*Document section*.
Thursday, August 13, 2009

A quick note

Some time ago when I began to seriously study the concept of the rapture, I shifted from being a sceptical posttribber to believing that pretribulationism has the best answers. My modus operandi was to see what pre-trib’s two main opponents were saying about the system and then checking out how pretribulationists responded to those criticisms. One can easily go to several prominent non pre-trib websites and discover that they inevitably have a list of objections, polemics and alleged rebuttals for that system. I would then check what pre-trib scholars would say about opposing systems and how those systems in turn answered criticisms – if at all!

Personally, I’d never considered somehow escaping the “tribulation” - if it occurred in my time - by hiding my head in the sand in fear and believing in a false hope. But it does sober and excite me, as I study deeper, that the Lord could really come for us at any time. If this is truly the case then I had better be constantly prepared or risk being found wanting by my Lord. If I am really prepared to meet my Lord then I am also ready for persecution and possible martyrdom.

Am I 100% sure of a pretribulational rapture? - Certainly not. What I have found is that the two “other” main systems are flawed and that most of their objections to pretribulationism are answerable, despite the polemics I’ve found along the way. What I intend to do soon is to put together a series of supposed pre-trib rebuttals and problems that I’ve come across on those sites, and provide what I think are the answers.

I still intend to do an article on the Olivet Discourse and whether there is a rapture found within it. I began the article over a month ago and it grew into a short story about half way through, so I need to prune and rethink about how I’m going to present it. I’ll probably do that first.

*Exercise aim*.
Using the blog post on the rapture, decide whether each statement below agrees with it. Reply yes or no to each and quote the words that settle it.
(a) The writer began as a supporter of pretribulationism and later became sceptical of it.
(b) The writer is not completely certain of a pretribulational rapture.
(c) The article on the Olivet Discourse was begun over a month before the post.

*Stored data*.
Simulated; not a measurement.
{"formula": "Ba2P2O7", "space_group": "Amm2", "property": "Bader charges", "method": {"name": "r²SCAN, with Bader's analysis of the density", "program": "our DFT code", "known_error": "In our tests on over 100 crystals, our DFT code's and VASP's mean charges of an element differed by 0.01 e in the median, and by about 0.3 e at most, in perchlorates, where our DFT code's match a calculation with all the electrons."}, "notes": ["Sites are numbered by element in the order of the structure's list, and are given only where an element's atoms differ by 0.05 e or more.", "A Bader charge is not an oxidation state: in a salt it's usually smaller, and in an alloy it also counts how the atoms share the space.", "Our own script averages the atoms' charges, and gives any maximum of the density on a bond between two like atoms of a non-metal or metalloid to those atoms.", "The remaining notes are on the crystal's structure and ground state.", "The gap in r²SCAN is typically 20 to 30% too narrow, by our tests."], "caution": "The crystal's structure or ground state is in some doubt; see the notes after the results.", "values": {"mean_charges_e": {"Ba": 1.71, "P": 3.85, "O": -1.59}, "charges_of_unlike_sites_e": {"O1": -1.65, "O2": -1.58, "O3": -1.64, "O4": -1.58, "O5": -1.58, "O6": -1.58, "O7": -1.58}, "mean_basin_volumes_Å3": {"Ba": 25.1, "P": 2.9, "O": 16.9}}, "structure": {"cell": {"a": 7.193, "b": 15.966, "c": 9.45}, "sites": [["Ba", "2a", 0, 0, 0], ["Ba", "2b", 0.5, 0, 0.317], ["Ba", "4d", 0, 0.1902, 0.4196], ["Ba", "4e", 0.5, 0.1459, 0.7466], ["P", "4c", 0.2163, 0, 0.5977], ["P", "8f", 0.2794, 0.1695, 0.1198], ["O", "2a", 0, 0, 0.5588], ["O", "4c", 0.2445, 0, 0.757], ["O", "4e", 0.5, 0.1747, 0.1598], ["O", "8f", 0.2033, 0.2509, 0.1785], ["O", "8f", 0.211, 0.0926, 0.1983], ["O", "8f", 0.2563, 0.1622, 0.961], ["O", "8f", 0.2895, 0.0792, 0.5273]], "relaxed_in": "r²SCAN", "starting_structure": "a calculated one from the Alexandria database"}, "ground_state": {"method": "r²SCAN", "program": "our DFT code", "energy_above_hull_meV_per_atom": 38, "magnetic_order": "none"}, "notes_on_the_results": {"notes": ["The basins leave out 4% of the cell, where the density is under 0.001 electrons per bohr³.", "The remaining notes are on the crystal's structure and ground state.", "The crystal's relaxation moved far from the starting structure.", "The crystal lies 38 meV per atom above another structure of this formula, a measured one (COD 2228584) in space group Pnma."]}, "run_times": {"this_property": ["Our DFT code, r²SCAN single point with Bader charges (33 atoms, 80 k-points): 35 s on 16 vCPUs (AMD EPYC)."]}}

*Response to this task*.
(a) No: "I shifted from being a sceptical posttribber to believing that pretribulationism has the best answers"
(b) Yes: "Am I 100% sure of a pretribulational rapture? - Certainly not."
(c) Yes: "I began the article over a month ago"